Jane Weber Main

Jane Weber


Blue Mistflower (Conoclinium coelestinium) has showy, flat-topped terminal clusters (corymbs) of purple-blue flowers from late summer into the fall. Individual fluffy, tubular flowers are about a half-inch in diameter. Flowers are a lavender blue color of disk flowers but have no ray flowers. Conoclinium spreads by self-sown seeds as well as by underground rhizomes. Mature height is up to 2 to 3 feet, with a similar diameter, but is generally smaller in Central Florida.

Leaves are opposite along the branching stems and have rounded deltoid to triangular-shaped leaves with toothed margins.

This native wildflower ranges from Southern Ontario, Michigan and New York south to Florida, and east to Texas and then as far north as Nebraska. This pretty, short-lived, herbaceous perennial grows naturally in 26 states, Washington, D.C. and Southern Ontario in United States Department of Agriculture (USDA) cold hardiness zones 5 to 10.

USDA cold zones are based on average minimum winter temperatures.

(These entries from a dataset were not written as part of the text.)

Simulation summary

When a slab model of the (100) surface of Co3Si (ca. 8 Å thick, outermost cobalt exchanged for nickel) is calculated with PBEsol, the mean distance to the nearest neighbour is 2.399 Å, the height between the outermost atoms is 5.980 Å and the distance from a replaced site to the nearest atom of the rest of the film is 2.400 Å.
We ran HSE06 on the Ba4OP2 (110) surface (Cmce) (9.7 Å thick film) and found that its mean distance to the nearest neighbour is 2.783 Å, its distance between the film's outermost nuclei is 9.036 Å and its shortest distance between two atoms is 2.513 Å.
When the Hf2N3V (10-10) surface (P-3m1) (8.1 Å thick film) is calculated with r2SCAN (remark: doubtful), the mean distance to the nearest neighbour is 2.050 Å, the distance between the film's outermost nuclei is 7.005 Å and the shortest distance between two atoms is 1.851 Å.
When the PbSr2 (001) surface (Pnma) (10.1 Å thick film) is calculated with r2SCAN, the mean distance to the nearest neighbour is 3.354 Å, the distance between the film's outermost nuclei is 8.313 Å and the shortest distance between two atoms is 3.328 Å.
We ran HSE06 on the (110) surface of MgVO3 (Cmcm) (18.6 Å film) and found that its mean distance to the nearest neighbour is 1.795 Å, its distance between the film's outermost nuclei is 17.30 Å and its shortest distance between two atoms is 1.631 Å.
We ran r2SCAN on the trigonal barium disilicide (11-20) surface (10.1 Å thick film) and found that its mean distance to the nearest neighbour is 2.735 Å, its distance between the film's outermost nuclei is 8.861 Å and its shortest distance between two atoms is 2.359 Å.
When the (010) surface of CaLaO4 (Cm) (6.0 Å film) is calculated with PBEsol, the mean distance to the nearest neighbour is 1.933 Å, the distance between the film's outermost nuclei is 4.167 Å and the shortest distance between two atoms is 1.349 Å.
When the (10-10) surface of Mg3IrGa3Ge2 (P-62m) (5.9 Å film) is calculated with r2SCAN, the mean distance to the nearest neighbour is 2.616 Å, the distance between the film's outermost nuclei is 4.512 Å and the shortest distance between two atoms is 2.555 Å.
When the CdSe2Sn (110) surface (P4/mmm) (8.7 Å thick film) is calculated with PBEsol, the mean distance to the nearest neighbour is 2.806 Å, the distance between the film's outermost nuclei is 5.866 Å and the shortest distance between two atoms is 2.737 Å.
We ran r2SCAN+D3(BJ) on a sheet of Sn3Se2S4 (P-1) (2 layers) and found that its mean distance to the nearest neighbour is 2.594 Å, its height between the outermost atoms is 9.324 Å and its mean spacing of the layers is 6.103 Å.
We ran r2SCAN on the AlCr2 (10-10) surface (P-3m1) (7.0 Å thick film) (remark: doubtful) and found that its mean distance to the nearest neighbour is 2.243 Å and its shortest distance between two atoms is 2.118 Å.
When the CrTa3 (110) surface (P4/mmm) (8.9 Å thick film) is calculated with r2SCAN, the mean distance to the nearest neighbour is 2.621 Å, the distance between the film's outermost nuclei is 6.516 Å and the shortest distance between two atoms is 2.553 Å.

Florida has four full 10-degree Fahrenheit zones, each divided into 5 degree a and b halves as follows: Zone 8a — 10 to 15 degrees; Zone 8b — 15 to 20 degrees; Zone 9a — 20 to 25 degrees; Zone 9b — 25 to 30 degrees; Zone 10a — 30 to 35 degrees; Zone 10b — 35 to 40 degrees; and, in the Florida Keys, Zone 11a — 40 to 45 degrees.

Modern accurate, instantaneous, science-based records mean the cold zones can be updated as needed rather than on a hundred-year average as in the past. As a consequence of warmer winters and climate change, there is no longer a Cold Zone 7b — .05 to 10 degrees, in the highlands of the West Florida Panhandle. In the coming winter, in zones 9a and 9b in Central Florida still will have frosty mornings and a couple of hard freezes. Because winters are warmer, homeowners can now grow semi-tropical native and exotic plants in protected areas in their landscapes.

Conoclinium dies to the ground in winter but regrows from underground rhizomes in spring. Seeds generally lie dormant overwinter and germinate in spring.

A member of the Aster family (Asteraceae), Conoclinium can grow throughout peninsular Florida in moist but well-drained, humus-rich soils. Cut off dead flower stalks in winter when the plant is dormant, but do not pull up the rhizomes or roots. Seed and seedheads may be gathered in fall, allowed to dry naturally and can be stored in paper bags or envelopes in an unheated, dry place. In spring, sow the seeds directly on bare ground after the danger of frost is past. Be aware that April and May are dry months in Florida. That means seedlings may need regular irrigation until natural rains begin in June in Florida.

Old timer gardeners incorrectly considered Blue Mistflower to be akin to the annual, non-native bedding plant species ageratum (Ageratum conyzoides), in the Family Eupatorium. But modern science verified it is a Conoclinium. Mistflower is an excellent nectar source for skippers and other butterflies. Bees gather its pollen. Small songbirds eat the seeds and help spread seeds to nearby natural areas.

This pretty blue wildflower looks great near water features and can spread to form a large clump. Mature clumps can be dug and divided in early spring. Conoclinium can tolerate full sun further north but grows better in part or afternoon shade in hot, humid, subtropical Florida summers. It is not salt-tolerant on the coasts but adapts to both alkaline and acidic soils. I recommend amending dry sandy soil with ample decaying organic vegetable such as the finely milled mulch available free from Central Landfill on State Road 44 between Lecanto and Inverness. The organic material holds soil moisture and decays to provide nutrients to plants.